1He married his first wife Jeanne Darragon (d. 1639) in 1630.

2Théodore Van Lerius, Catalogue du musée d’Anvers, 1874.

3Jacobus Cossiers, British Museum, London, inv. no. Oo,10.179, black and red chalk, touched with yellow and with brown and grey wash, 270 × 201 mm; Cornelis Cossiers, Rijksmuseum, Amsterdam, inv. no. RP-T-2008-103, black, red and yellow chalk, pen and brown ink, 267 × 185 mm; Guilliellemus Cossiers, The Morgan Library & Museum, New York, inv. no. I, 248, black and red chalk, white chalk, with pen and brown ink, 268 × 183 mm (not dated); Geeraert Cossiers, whereabouts unknown (with Richard Day Ltd in 1987), black chalk, red chalk, pen and brown ink, 267 × 187 mm. The couple had more children, including at least one other boy, Pierre-Antoine.

4Jacobus, no. 25, Geeraert, no. 27, Guillielemus, no. 21 and Cornelis, no. 32.

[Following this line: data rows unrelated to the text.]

PBEsol gives the CsCl-type NiAl Σ3 (111)[1-10] symmetric tilt boundary with Si replacing Ni (GB solute coverage = 1.76 atoms nm⁻²) (remark: not checked against measurements) a segregation energy relative to the equivalent site in bulk NiAl (negative if bound), most stable site of -1.22 eV.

According to G0W0 with the Bethe-Salpeter equation (from r²SCAN), fluorite CdF2 [Fm-3m] has an energy of the lowest-lying direct excitonic state at the G₀W₀+BSE level of 6.45 eV and a computed binding energy of the exciton associated with the optical gap of 0.75 eV.

At the G0W0 with the Bethe-Salpeter equation (from r²SCAN) level, InNbO4 [P2/c] shows an energy of the lowest-lying direct excitonic state at the G₀W₀+BSE level of 4.64 eV and a computed binding energy of the exciton associated with the optical gap of 0.64 eV.

According to G0W0 with the Wannier-Mott model (from r²SCAN), SnB4S7 [Pmn21] (remark: with the binding by the Wannier-Mott model) has an energy of the lowest-lying direct excitonic state at the G₀W₀+BSE level of 3.44 eV.

At the G0W0 with the Wannier-Mott model (from r²SCAN) level, InAl2N3 [P63mc] shows an energy of the lowest-lying direct excitonic state at the G₀W₀+BSE level of 2.69 eV.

DFT results

DySBr in Pmmn by r²SCAN+rVV10 shifted to the HSE06 gap => a-axis refractive index at 589 nm 2.22, refractive index along the b axis at 589 nm 2.27, refractive index nc at 589 nm 2.12
Ta5Co4P4 in I4/m by r²SCAN => relative change in magnetic moment per unit volumetric strain, (dM/M)/(dV/V) 3.30, hydrostatic bulk modulus 247 GPa
Sb(SeO3)2 in R3, Mössbauer signal from 121Sb nuclei by r²SCAN+rVV10 => Sb Mössbauer isomer shift with respect to InSb -3.09 mm/s, antimony nuclear quadrupole coupling e²Qq 1.49 mm/s, Vzz at the Sb nucleus -3.40 ×10²¹ V/m², EFG asymmetry parameter η at the Sb site 0.00
YPdB4 in I4/mmm by r²SCAN (remark: metallic, and in good metals electrons carry most of the heat) => B/G 1.64, longitudinal acoustic velocity 7.59 km/s, shear wave velocity 4.40 km/s, mean sound velocity vm 4.88 km/s, TD 654 K, glass limit of κ_lat 1.8 W/(m K)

Task: estimate the DFT-r2SCAN result for AgAu<sub>2</sub>Sn<sub>6</sub> [C2/m].
Answer: absorption cross section per unit volume of a small sphere in water from 400 to 700 nm 10 μm²/μm³ and absorption cross section per unit volume of a small sphere in water from 700 to 1350 nm 2.8 μm²/μm³

Q: What does DFT-r2SCAN give for YRhSi3 [I4mm]?
A: The absorption cross section per unit volume of a small sphere in water from 400 to 700 nm is 12 μm²/μm³ and the absorption cross section per unit volume of a small sphere in water from 700 to 1350 nm is 4.6 μm²/μm³.

Q: What does DFT-r2SCAN give for Y<sub>2</sub>Pt<sub>5</sub>Ga [I4mm]?
A: The absorption cross section per unit volume of a small sphere in water from 400 to 700 nm is 13 μm²/μm³ and the absorption cross section per unit volume of a small sphere in water from 700 to 1350 nm is 3.7 μm²/μm³.

Q: What does DFT-r2SCAN give for YAu<sub>4</sub>Bi [P6/mmm]?
A: The absorption cross section per unit volume of a small sphere in water from 400 to 700 nm is 23 μm²/μm³ and the absorption cross section per unit volume of a small sphere in water from 700 to 1350 nm is 3.4 μm²/μm³.

Q: What does DFT-r2SCAN give for Mg<sub>4</sub>Rh<sub>3</sub>Zn [I4/mmm]?
A: The absorption cross section per unit volume of a small sphere in water from 400 to 700 nm is 24 μm²/μm³ and the absorption cross section per unit volume of a small sphere in water from 700 to 1350 nm is 4.2 μm²/μm³.

Q: What does DFT-r2SCAN give for FeCo<sub>6</sub> [I4/mmm]?
A: The absorption cross section per unit volume of a small sphere in water from 400 to 700 nm is 16 μm²/μm³ and the absorption cross section per unit volume of a small sphere in water from 700 to 1350 nm is 4.8 μm²/μm³.

Q: What does DFT-r2SCAN give for ordered Hg<sub>0.2</sub>Cd<sub>0.8</sub>O [C2/m]?
A: The absorption cross section per unit volume of a small sphere in water from 400 to 700 nm is 8.1 μm²/μm³ and the absorption cross section per unit volume of a small sphere in water from 700 to 1350 nm is 1.0 μm²/μm³.

Task: estimate the DFT-r2SCAN result for Zn3Al7 [C2/m].
Answer: absorption cross section per unit volume of a small sphere in water from 400 to 700 nm 3.7 μm²/μm³ and absorption cross section per unit volume of a small sphere in water from 700 to 1350 nm 1.2 μm²/μm³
Calculated properties

| formula | symmetry | system | theory | remark | result | measured |
|---|---|---|---|---|---|---|
| MoSe2 | R3m | on the lattice of MoS2 | rev-vdW-DF2 | without LO-TO splitting | maximum zone-center phonon frequency (no LO-TO splitting) 358 cm⁻¹ | MoSe2 (2H, P63/mmc): highest zone-centre phonon = 353 cm⁻¹ (few layers, film, 2 layers, 300 K, confocal Raman) |
| Cr3MnSi4 | R3 | biaxially strained by -1.6% in the (0001) plane | LAK | - | density of electronic states g(E) within roughly 0.2 eV on either side of the Fermi level 0.503 states/eV per atom; DOS spin polarization near E_F 25.77 % | - |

5Schapelhouman 2009, p. 109.

6Nicholas Turner, European Drawings 4. Catalogue of the Collections, Los Angeles 2001, no. 43. However, the way in which this number was written differs from those in the aforementioned sheets.

7Felice Stampfle, Netherlandish Drawings of the Fifteenth and Sixteenth Centuries and Flemish Drawings of the Seventeenth and Eighteenth Centuries in the Pierpont Morgan Library, New York and Princeton, 1991, no. 264.

9The inscription P N° 84 is missing on the verso, by contrast to the drawings in the Fondation Custodia and in The Morgan Library & Museum.

10Jean François Cossiers, musée du Louvre, Paris, inv. no. 21.918, red and black chalk, pen and brown ink, brown wash, 310 × 201 mm.

11Frits Lugt, Inventaire général des dessins des écoles du Nord, école flamande, Paris (Musée du Louvre) 1949, vol. I, no. 544.

12Ibidem, p. 46: ‘un peu plus vigoureux’.